A Blog About FTC regulations and happenings
Identity Theft Continues to Top FTC’s List of Consumer Complaints
For more than a decade, the Federal Trade Commission has been releasing its list of the top ten categories of consumer complaints received by the agency in the previous year. This list always serves as a good indication of the areas toward which the FTC may choose to direct its resources and increase its scrutiny.
For the 12th year in a row, identity theft was the number one complaint received by the FTC. Out of more than 1.8 million complaints the FTC received last year, 15% – or 279,156 – were about identity theft. Of those identity theft complaints, close to 25 percent were related to tax or wage-related fraud. The number of complaints related to identity theft actually declined in 2011 from the previous year, but this type of fraud still topped the list.

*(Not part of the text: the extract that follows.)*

According to r²SCAN, the cubic antiperovskite Ba3SbN(210) surface (space group No. 221) (remark: perhaps lowered by a distortion) has a γ_surf of 0.52 J/m^2.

Most identity theft complaints came from consumers reporting that their personal information was stolen and used in government documents — often to fraudulently collect government benefits. Complaints about government document-related identity theft have increased 11% since 2009 and represented 27% of identity theft complaints last year. These numbers are likely to increase as concerns about consumer data privacy continue to garner the attention of the FTC.
After ID theft, the FTC’s top consumer complaints for 2011 were as follows:
• Debt collection complaints
• Prizes, sweepstakes, and lotteries
• Shop-at-Home and catalog sales
• Banks and lenders
• Internet services
• Auto-related complaints
• Imposter scams
• Telephone and mobile services
• Advance-fee loans and credit protection or repair
While credit cards are intertwined with many of the above complaints, complaints about credit cards themselves are noticeably absent from the 2011 list. In past years, credit card fraud was a major source of complaints from consumers. The drop in credit card-fraud-related complaints, however, is not surprising given the passage of the Credit CARD Act of 2009. This landmark federal legislation banned interest rate hikes “at any time for any reason” and limited the instances when rates on existing card balances could be hiked by issuers. The law also required lenders to give customers at least 45 days advance notice of significant changes in terms to allow card users time to shop around for better terms.
With the upcoming changes to the FTC’s advertising guidelines, there may very well be new additions to the consumer complaint list next year. Those complaints that already appear on the list are also likely to receive increased scrutiny.